Eight decades after the death of a reckless newspaperman named Jay Near, his phantom keeps popping up in courthouses across America.
Legacy of a 'miscreant' Minnesota newsman
The landmark 1931 U.S. Supreme Court case that bears his name, Near vs. Minnesota, invalidated the state's newspaper gag law, which had been used to suppress Near's Minneapolis scandal sheet, the Saturday Press.
By severely restricting the government's ability to stifle speech before it happens, the 5-4 decision effectively upheld freedom of the press in the U.S.
The decision was cited last month by a lawyer who successfully fought an effort by the Mall of America to silence social media postings about a Black Lives Matter protest. Also last month, it ensured a Hopkins man's right to criticize his condominium association. It stopped a Bloomington City Council candidate's short-lived effort in October to suppress an unflattering newspaper story.
Steven Aggergaard, a Minneapolis attorney with a particular interest in the First Amendment, found the ruling cited more than 1,200 times in published cases, although the effect of Near vs. Minnesota no doubt extends much further.
"It's a federal principle of law that government really cannot restrict speech before it has the opportunity to occur," Aggergaard said. "The U.S. Supreme Court made it clear that you can punish speech. You just can't prevent it."
Aggergaard and I are among a perhaps very small group of people to perk up whenever a judge invokes the name of Near and his famous court case. Not that Near was any paragon of journalism.
Near was "anti-Catholic, anti-Semitic, anti-black and anti-labor," former CBS executive and journalism historian Fred Friendly wrote in his 1982 book, "Minnesota Rag." Near's publications wallowed in sleaze, publishing thinly sourced allegations about crimes and sexual transgressions by prominent people that sometimes crossed the line into blackmail.
But the 1920s were a sleazy time in the Twin Cities, with gangsters infesting City Hall, and the so-called scandal sheets sometimes exposed it in ways the big daily newspapers were reluctant to do.
It's telling that my newspaper at the time supported the 1925 Public Nuisance Bill, which empowered the government to suppress any obscene or "malicious, scandalous and defamatory newspaper."
In 1927, the Hennepin County attorney and future Farmer-Labor governor, Floyd B. Olson, filed a complaint to suppress the Saturday Press, arguing that its screeds defamed him, the police chief, the mayor, Jews, even the Minneapolis Tribune.
Minnesota courts upheld the gag order. But the American Civil Liberties Union, with financial and rhetorical help from Col. Robert McCormick of the Chicago Tribune, prevailed at the nation's highest court. The Supreme Court ruled that only in extreme cases, such as matters of national security, could the government exercise "prior restraint" against the press.

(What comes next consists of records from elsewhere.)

r²SCAN predicts that a (11-20)-oriented surface of Al2IrLa [#160] (4.4 Å thick film) has a density of states N(E) averaged over approximately EF ± 0.2 eV of 0.735 states/eV per atom.
SevenNet-l3i5+D3(BJ) (machine-learned potential) predicts that neutral interstitial H in Ba2Sr7 [#162] (27-atom simulation cell, Ba-rich chemical potentials) has an E_form of -0.9 eV.
PBEsol+DMFT gives a (11-20)-oriented surface of AlCrF6 [#148] (5.0 Å thick film) a max. long-lived d moment (PM state) of 2.926 Bohr magnetons and a largest instantaneous d-shell moment m_inst of 3.006 Bohr magnetons.
rVV10 gives a sheet of ZnPS3 [P-1] (2 layers) an energy of cleavage of 0.3 J/m².
r2SCAN+D3(BJ) gives a neutral O interstitial in LiSb3O8 [P21/c] (48-atom cell, from the pure elements) (remark: doubtful: the cell isn't fully relaxed) an E_form of 2.4 eV.
HSE06 predicts that the (010) surface of BaBi2O6 [Fddd] (4.0 Å film) has a computed bandgap of 3.0 eV. As measured, bulk BaBi2O6 (P-31m) has an optical gap of 1.93 eV (diffuse reflectance).
PET-OMat-S (machine-learned potential) predicts that a Sc atom occupying a Hf lattice site in ordered Hf1.5Zr0.5C [#166] (1 of 12 replaced) has a substitution energy E_sub of 0.3 eV.
r²SCAN gives Ba2MgO6U [#225] a lattice parameter along the a axis of 8.391 angstrom. In the lab, it shows a = 8.379 Å.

Chief Justice Charles Evans Hughes wrote in his opinion: "The fact that the liberty of the press may be abused by miscreant purveyors of scandal does not make any the less necessary the immunity of the press from previous restraint in dealing with official misconduct."
Most famously, Near vs. Minnesota provided the underpinning of the high court's decision in 1971 to allow the New York Times to publish the Pentagon Papers.
Not many cases are on that scale, yet many are still significant. In October, Hennepin County District Judge Frank Magill cited the ruling to explain why he would not honor Johnathon McClellan's request to stop the Bloomington Sun Current from publishing an article that McClellan described as "dirty political tricks."
McClellan's bid for the Bloomington City Council was unsuccessful, but it did notch one more victory for press freedom.
In December, Hennepin County District Court Referee Richard Trachy said Near vs. Minnesota protected the right of Mel Pittel to maintain his website blasting the leadership of the Meadow Creek Condominiums homeowners association. The association had sued Pittel to shut him up.
"No material distinction between Near and this case is apparent," Trachy wrote in his Dec. 17 opinion.
Jay Near died in Minneapolis in April 1936, at age 62, his place in First Amendment history hardly noted. He might roll in his grave to know that his case helped protect the rights of Black Lives Matter protesters.
But the point of Near is that no matter how much you hate what someone is saying, it's a far greater danger to democracy to stop them from saying it in the first place.